Market performance and price action for TON Token
Between December 9 and December 15, 2025, TON slid sharply year-to-date, approaching a 72% loss compared with its level twelve months earlier, according to contemporaneous market reports. On December 9, TON fell about 2% to $1.625, and by December 15 it posted a 3.4% drop to $1.5567; over the same 24-hour window the broader CoinDesk 20 index declined roughly 1.8%, indicating TON underperformed the wider benchmark amid elevated volatility. Intraday activity during this period featured pronounced spikes in trading volume on both declines and brief recoveries, which market reports interpreted as active trader repositioning.
Support and resistance levels concentrated attention on the $1.6025 support zone and a near-term upside trigger at $1.635. A temporary low near $1.5449 produced short rebounds, but analysts described technical indicators as mixed, with buyer interest insufficiently sustained to negate prevailing selling pressure.

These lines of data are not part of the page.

crystal  space group  system  method  remark  result  lab value
1T-PtS2  -  fixed PtSe2 cell  PBE+D3(BJ)  -  lowest optical phonon frequency at Γ (imaginary shown as negative) 251.5 1/cm  -
Cu2WS4  -  sheet, biaxial in-plane strain ε = +2%  r²SCAN  -  strain energy 5.901 meV atom⁻¹; average in-plane stress σ2D (+ tensile, − compressive) 1.158 N/m  -
FePt  Pm-3m  -  LDA  not the ground state  N(E) within ~0.2 eV of EF 1.478 states/eV per atom; spin polarization near the Fermi level -80.41 %; largest local spin magnetic moment μ_spin 2.855 μ_B  FePt (chemically ordered): ordered moment 2.8 μB (for Fe, neutron diffraction)
trigonal HfZr2C3  P-3m1, #164  fixed HfTa2C3 cell  GGA-PBE  -  calculated bandgap 0.00 eV  -
monoclinic ordered SnSi1.5Ge0.5N4  Pm, #6  -  GGA-PBEsol  -  V/N 12.4 Å3/atom  -
Zr4Al2SbP  Pm  +1.5% biaxial strain in the (001) plane  GGA-PBE  -  calculated bandgap 0.00 eV  -
hexagonal NdAuPb  P6_3/mmc, #194  -  r2SCAN+D3(BJ)  -  net magnetization 1.27 Bohr magnetons per atom  -
hcp Co  P6_3/mmc, #194  -  GGA-PBEsol  -  unit-cell edge length a 2.458 Å; lattice parameter c 3.967 Å; crystal density 9.430 g cm⁻³; average nearest-neighbor distance 2.439 Å  a = 2.507, c = 4.069 Å (hcp, 298 K), density 8.9 g/cm³ (α, hcp, 293 K)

DFT results

Nb$_{4}$Ta$_{2}$C$_{3}$ (P3m1)
functional: r²SCAN+SOC
electronic density of states near the Fermi level (within about 0.2 eV): 0.240 states/eV per atom

InSc$_{8}$ (I4/mmm)
functional: DFT (r2SCAN)
calculated density: 3.603 g/cm³
average nearest-neighbor distance ⟨d$_{NN}$⟩: 3.210 Å
lattice parameter a: 9.841 Å
lattice constant c: 4.516 Å
average nearest-neighbor distance at the 12-coordinate Sc site: 3.254 Å

PdSi$_{2}$ (Pnnm)
functional: MACE-MPA-0 (machine-learned potential)
formation energy per atom: -0.24 eV per atom

V$_{4}$Mo (I4/m)
functional: DFT-PBEsol
remark: without LO-TO splitting
maximum zone-center phonon frequency (no LO-TO splitting): 272 1/cm

ordered Cd$_{0.2}$Zn$_{0.8}$Te (R3m)
functional: optB86b-vdW+U
electron effective mass m*: 0.09 m0

MnKCsF$_{2}$Cl$_{4}$ (I-4m2)
functional: r²SCAN+SOC
remark: doubtful: it includes the strain energy of another functional's geometry
mixing energy relative to Cs$_{2}$MnF$_{2}$Cl$_{4}$ and K$_{2}$MnF$_{2}$Cl$_{4}$ in the I4/mmm structure: 14.13 meV atom⁻¹

Pt$_{3}$Ti$_{3}$Ge$_{2}$C (I-4m2)
functional: mBEEF
V/N: 16.2 Å³ per atom

Ga$_{2}$NAs (P3m1), (11-20) in-plane biaxial strain of +1%
functional: hybrid DFT (HSE06)
V/N: 16.9 Å³ per atom

In$_{2}$K (Imma)
functional: PET-OMAD-S (machine-learned potential)
lowest optical phonon frequency at Γ (imaginary shown as negative): 53.05 1/cm

Ga$_{2}$ZnMgSr (I-4m2)
functional: optB88-vdW
V/N: 22.1 Å³ per atom

Hg$_{6}$S$_{5}$Te (P3m1)
functional: DFT (r2SCAN)
calculated density: 7.501 g/cm³
average nearest-neighbor distance ⟨d$_{NN}$⟩: 2.589 Å
lattice parameter a: 4.264 Å
lattice constant c: 20.97 Å
average nearest-neighbor distance at the 4-coordinate Hg site: 2.618 Å

CsRbK2ZnSb2 (R3m), on the lattice of CsRbK2ZnAs2
functional: M05-2X
theoretical band-gap energy: 3.41 eV

hexagonal GST-147 (P-3m1), ε_[11-20] = +1.5%, uniaxial
functional: MGGAC
theoretical band-gap energy: 0.42 eV
lab value: GeSb4Te7 (amorphous): optical gap = 0.5 eV (film, optical transmission)

InB4P5 (R3m)
functional: DFT (LDA)
electronic density of states near the Fermi level (within about 0.2 eV): 0.187 states/eV per atom

Cd2OS (P3m1), at 1.5 GPa
functional: DFT (r2SCAN)
lattice parameter a: 3.831 Å
lattice constant c: 6.325 Å
calculated density: 5.637 g/cm³
average nearest-neighbor distance ⟨d$_{NN}$⟩: 2.272 Å
shortest O–neighbor distance in the first coordination shell: 2.173 Å
maximum first-shell O–neighbour separation r$_{max}$: 2.278 Å

CaAlSbO (P63mc)
functional: DFT (r2SCAN)
hole effective mass (harmonic mean over directions): 0.299 m0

(Note: in trading niche, “support” is the price level where buying interest is expected to offset selling and slow a decline.)
Technical picture and implications for traders and treasuries
Technical patterns observed in mid-December showed the price briefly forming higher lows on increasing volume after testing the $1.6025 area, a structure some analysts view as early evidence of systematic buying. Market commentary suggested a decisive move above $1.635 could confirm a broader reversal, while a drop below $1.602 would reintroduce downside risk and likely invite further selling.
For active traders, the environment implied elevated intra-session volatility and the need for tighter risk controls; volume spikes signaled rapid position turnover rather than steady accumulation. Cryptocurrency treasuries and institutional holders face a trade-off between harvesting losses and waiting for a confirmed technical pivot, with mixed indicators recommending waiting for either a confirmed close above $1.635 on meaningful volume or a clear break under $1.602 before adjusting strategic allocations.
“The prevailing sentiment was one of watchful anticipation,” market reports noted, capturing the cautious stance taken by many participants as they awaited clearer confirmation.
TON entered a critical technical juncture in mid-December 2025, with near-term direction hinging on a confirmed breakout above $1.635 or a renewed break below $1.602. Next verified milestone: a sustained close above $1.635 or a decisive break below $1.602, both of which would materially change the short-term risk profile.